7E1. State the three motivating criteria that define information entropy. Try to express each in your own words.

#Motivating criteria that define information entropy should
#1) be measured on a continuous scale such that the spacing between adjacent values is consistent
#2) capture the size of the possibility space is the value scales with the number of possible outcomes
#3) be flexible to add independent events such that it does not matter how the events are divided

7E2. Suppose a coin is weighted such that, when it is tossed and lands on a table, it comes up heads 70% of the time. What is the entropy of this coin?

p <- c(0.7, 1 - 0.7)
(H <- -sum(p * log(p)))
## [1] 0.6108643

7E3. Suppose a four-sided die is loaded such that, when tossed onto a table, it shows “1” 20%, “2” 25%, “3” 25%, and “4” 30% of the time. What is the entropy of this die?

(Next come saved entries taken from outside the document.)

HISS run on cobalt sulfarsenide (CoAsS) (Pmn2₁, No. 31), (010) slab, 9.1 Å film (remark: doubtful: this k-mesh is coarse for a metal) finished: work function φ = 4.8 eV
v2-sregTM run on Ni₃Sn (100) surface (I4/mmm, No. 139), 7.5 Å film finished: work function φ = 4.7 eV
DFT-HSE06 run on Ti₆VMoC₄ (R3m, No. 160), neutral C vacancy (next to 1 Mo, 4 Ti and 1 V), 24-atom cell, from the pure elements (remark: doubtful: it includes the strain energy of another functional's geometry) finished: E_form = 2.7 eV
SevenNet-0 (machine-learned potential) run on B2 VRu (Pm3̄m, No. 221), In on the vanadium site, 1 in 16 finished: energy of substitution = 0.7 eV
DFT-r2SCAN run on HfTi2C3 (I4/mmm), (100) surface, 9.4 Å film finished: electronic DOS in a window of about ±0.2 eV centered on the Fermi energy = 0.297 states/eV per atom
HISS run on ordered Sc₂Ga₀.₅Al₀.₅N (112̄0) surface (P6̄m2, No. 187), 8.0 Å film finished: electronic DOS in a window of about ±0.2 eV centered on the Fermi energy = 0.457 states/eV per atom
DFT-r2SCAN run on La₂Pd₂In (P4/mbm, No. 127), Pt on the Pd site, 1 in 12 finished: energy of substitution = -0.7 eV
OFR2 run on LaYGa2Al2 (P-3m1), neutral La vacancy, 24-atom cell finished: electronic DOS in a window of about ±0.4 eV centered on the Fermi energy = 0.574 states/eV per atom
DFT-r2SCAN run on Fe₂Co (P6̄m2, No. 187), Pd on the Co site, 1 in 18 (remark: doubtful: the cells may be in different spin or electronic states, so their differences needn't come from the stated change) finished: energy of substitution = -25.4 eV
r2SCAN+rVV10 run on Ni₈Si (I4/mmm, No. 139), neutral Ni vacancy (next to 11 Ni and 1 Si), 27-atom cell finished: electronic DOS in a window of about ±0.4 eV centered on the Fermi energy = 1.000 states/eV per atom, spin polarisation near the Fermi level = -56.40 %, net magnetic moment of the simulation cell (spin only) = 11.2 μ_B, maximum atom-resolved spin moment = 0.588 μ_B
DFT-r2SCAN run on Cs2UO2Cl4 (C2/m), neutral Cl vacancy, 36-atom cell finished: net magnetic moment of the simulation cell (spin only) = 1 μ_B, maximum atom-resolved spin moment = 0.634 μ_B
DFT-HSE06 run on D019 Fe3Ge (P63/mmc), Pb substituting for Ge, 1 in 6 (remark: doubtful: the cells may differ in a second way, such as a distortion that only some of them made, so their differences needn't come from the stated change) finished: electronic DOS in a window of about ±0.4 eV centered on the Fermi energy = 0.343 states/eV per atom, spin polarisation near the Fermi level = -31.29 %, net magnetic moment of the simulation cell (spin only) = 52.63 μ_B, maximum atom-resolved spin moment = 3.110 μ_B
HISS run on InAl₂P₂As (P6₃mc, No. 186) finished: calculated Eg (direct) = 2.152 eV
DFT-PBEsol run on Fe₃Ir (Fm3̄m, No. 225), neutral Fe-on-Ir antisite defect, 32-atom cell finished: electronic DOS in a window of about ±0.4 eV centered on the Fermi energy = 0.869 states/eV per atom, spin polarisation near the Fermi level = 4.99 %, net magnetic moment of the simulation cell (spin only) = 70.04 μ_B, maximum atom-resolved spin moment = 2.699 μ_B
DFT-HSE06 run on Y₃ScAl₂N₆ (C2/m, No. 12) finished: cell volume per atom = 12 Å3/atom
optB88-vdW run on SrLaIr₂Ge₄ (Amm2, No. 38) finished: electronic DOS in a window of about ±0.2 eV centered on the Fermi energy = 0.491 states/eV per atom
DFT-r2SCAN run on Hf₄Nb₂TiC₇ (Imm2, No. 44) finished: unit-cell edge length a = 3.220 Å, unit-cell parameter b = 4.554 Å, unit cell dimension c = 22.53 Å
DFT-PBEsol run on ScZn₂Ga₂ (I4/mmm, No. 139), Tl on the Ga site, 1 in 10 finished: energy of substitution = 1.3 eV
DFT-HSE06 run on cubic perovskite strontium ferrate(IV) finished: cell volume per atom = 11 Å3/atom
SevenNet-l3i5 (machine-learned potential) run on Ni₇Cu₂ (112̄0) surface (P3̄1m, No. 162), 4.3 Å film finished: surface energy γ = 2.0 J/m²
DFT (LDA) run on YGe₂NbO₆ (010) surface (Amm2, No. 38), 12.4 Å film finished: E_vac − E_VBM = 6.2 eV
DFT-r2SCAN run on Ti₄Ga₂AlGe₅ (C2, No. 5) finished: electronic DOS in a window of about ±0.4 eV centered on the Fermi energy = 0.427 states/eV per atom
DFT-r2SCAN run on TlAsSe₃ (P2₁, No. 4) (remark: doubtful: it includes the strain energy of another functional's geometry) finished: E_form = -0.2 eV per atom
SevenNet-0 (machine-learned potential) run on MgHfPtPd (F4̄3m, No. 216), neutral Hf-on-Pt antisite defect, 32-atom cell, from the pure elements finished: E_form = 2.9 eV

Computed values

We ran RPBE+D3 on MgZnNBr (R3m) (under 1 GPa) and found that its mean atomic volume is 15 Å³ per atom. When α-alumina (R-3c) is calculated with PBEsol, the a-axis length is 4.775 Å, the lattice parameter c is 13.01 Å, the mass density is 3.954 g/cc, the mean NN distance is 1.862 Å, the minimum first-shell distance around O is 1.862 Å and the longest O–neighbour distance in the first coordination sphere is 1.974 Å. Experimentally, it has a = 4.759 Å (α (corundum)) and a density of 3.97 g/cm³ (α (corundum), 298 K). We ran PBE on Zr3N2O3 (Cmc21) and found that its theoretical minimum direct band gap is 2.849 eV. When dinickel germanide (P63/mmc) ((0001) plane strained biaxially by -1%) is calculated with WC, the DOS near E_F (about ±0.2 eV) is 0.605 states/eV per atom, the energy difference ΔE with respect to the unstrained lattice is 3.564 meV/atom and the average in-plane stress (σ_xx + σ_yy)/2 (tensile > 0) is -5.266 GPa. When CuNi2O3 (C2/m) is calculated with PBE+U (remark: doubtful), the net magnetization is 0.0 μB per atom. When TaRePb2Si2 (C2/m) is calculated with r2SCAN, the DOS near E_F (about ±0.2 eV) is 0.298 states/eV per atom. We ran Stillinger-Weber (force field) on a two-dimensional crystal of MoSTe (in-plane strain: -1%, biaxial) and found that its lowest zone-center optical phonon frequency (negative if imaginary) is 157.6 cm^-1. When Ga3PAs2 (P3m1) (+1.5% biaxial strain in the (0001) plane) is calculated with GFN1-xTB (tight binding), the lowest zone-center optical phonon frequency (negative if imaginary) is 47.09 cm^-1. When MgLuIn3Ga3 (P-4m2) is calculated with PBE, the DOS near E_F (about ±0.2 eV) is 0.435 states/eV per atom. When alpha-magnesium orthosilicate (under uniaxial strain of -4.5% in the [100] direction, other dimensions fixed) is calculated with rigid-ion Morse (force field), the energy difference ΔE with respect to the unstrained lattice is 13.06 meV/atom and the uniaxial stress (tension positive) is -9.272 GPa. We ran HSE06 on gadolinium oxide (P6/mmm) and found that its theoretical energy gap is 3.0 eV. Experimentally, Gd2O3 (Ia-3) has a band gap of 5.2 eV. We ran PBE on NiCuAl2 (P4/mmm) ((001) plane strained biaxially by -1%) and found that its a-axis length is 2.898 Å, its lattice parameter c is 6.001 Å, its mass density is 5.805 g/cc, its mean NN distance is 2.519 Å, its minimum first-shell distance around Ni is 2.499 Å and its longest Ni–neighbour distance in the first coordination sphere is 2.499 Å. When B3 hafnium nitride is calculated with PW91, the DOS near E_F (about ±0.2 eV) is 0.329 states/eV per atom and the mean carrier speed at the Fermi energy is 7.295 10⁵ m/s. We ran LDA on TiVCo2 (Pmm2) ((001) plane strained biaxially by +2.4%) and found that its DOS near E_F (about ±0.2 eV) is 1.461 states/eV per atom and its mean carrier speed at the Fermi energy is 2.266 10⁵ m/s. We ran SevenNet-0 (machine-learned potential) on lanthanum niobate (Cmmm) and found that its mean atomic volume is 15 Å³ per atom. Experiment gives LaNbO4 (C2/c) a volume of 13.85 Å³/atom (diffraction). We ran PBEsol on a sheet of SnO (+4% biaxial strain in its plane) and found that its energy difference ΔE with respect to the unstrained lattice is 23.63 meV/atom and its average in-plane stress σ_2D (+ tensile, − compressive) is 2.539 N/m. When Sc2CuO3S (P-6m2) is calculated with PET-OMat-S (machine-learned potential), the lowest zone-center optical phonon frequency (negative if imaginary) is -32.66 cm^-1. When SnGe3 (P3m1) (+1.6% biaxial strain in the (0001) plane) is calculated with LDA, the DOS near E_F (about ±0.2 eV) is 0.063 states/eV per atom, the energy difference ΔE with respect to the unstrained lattice is 5.693 meV/atom and the average in-plane stress (σ_xx + σ_yy)/2 (tensile > 0) is 2.286 GPa. When HfNb3O8 (Pmmm) (under biaxial strain of +1.6% in the (001) plane, other dimensions fixed) is calculated with MACE-MPA-0 (machine-learned potential), the energy difference ΔE with respect to the unstrained lattice is 9.685 meV/atom and the average in-plane stress (σ_xx + σ_yy)/2 (tensile > 0) is 7.478 GPa. When ordered PbSe0.5S0.5 (P4/mmm) (uniaxial [001] strain of +2.4%) is calculated with CHGNet 0.3.0 (machine-learned potential), the mean atomic volume is 29 Å³ per atom. We ran PBEsol on zirconia (P42/nmc) (uniaxial [100] strain of +1%) and found that its lowest zone-center optical phonon frequency (negative if imaginary) is 90.80 cm^-1, its direction-averaged optical dielectric constant is 5.597 and its directionally averaged long-wavelength refractive index is 2.366. In experiments on ZrO2 (tetragonal, P42/nmc), the refractive index is 2.05 (film, visible region, approximate). In experiments on unstrained ZrO2 (tetragonal, P42/nmc), the electronic permittivity is 4.9 (average over directions). We ran LDA (VWN) on Cu2CoAl (P3m1) (remark: doubtful) and found that its net magnetization is 0.2 μB per atom. We ran PBEsol on ordered Na0.5Rb0.5Au (Fm-3m) (remark: without LO-TO splitting) and found that its highest-frequency Γ mode without LO–TO splitting is 148 cm^-1. We ran SevenNet-0 (machine-learned potential) on Ru2CoCuAl2 (P4/mmm) and found that its lowest zone-center optical phonon frequency (negative if imaginary) is 104.8 cm^-1.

p <- c(0.20, 0.25, 0.25, 0.30)
(H <- -sum(p * log(p)))
## [1] 1.376227

7E4. Suppose another four-sided die is loaded such that it never shows “4”. The other three sides show equally often. What is the entropy of this die?

p <- c(1/3,1/3,1/3)
(H <- -sum(p * log(p)))
## [1] 1.098612

7M1. Write down and compare the definitions of AIC and WAIC. Which of these criteria is most general? Which assumptions are required to transform the more general criterion into a less general one?

#AIC is D_train + 2p
#Dtrain is the in-sample training deviance 
#p is the number of free parameters estimated in the model

#WAIC is defined as −2(lppd−pWAIC) where 
#Pr(yi) is the average likelihood of observation i in the training sample, and 
#V(yi) is variance in log-likelihood for observation i in the training sample.

#WAIC is the most general

7M2. Explain the difference between model selection and model comparison. What information is lost under model selection?

#In model selection, we pick the one model with best information criteria value.
#In model averaging, the DIC or WAIC are used to make a posterior predictive distribution that combines all models. 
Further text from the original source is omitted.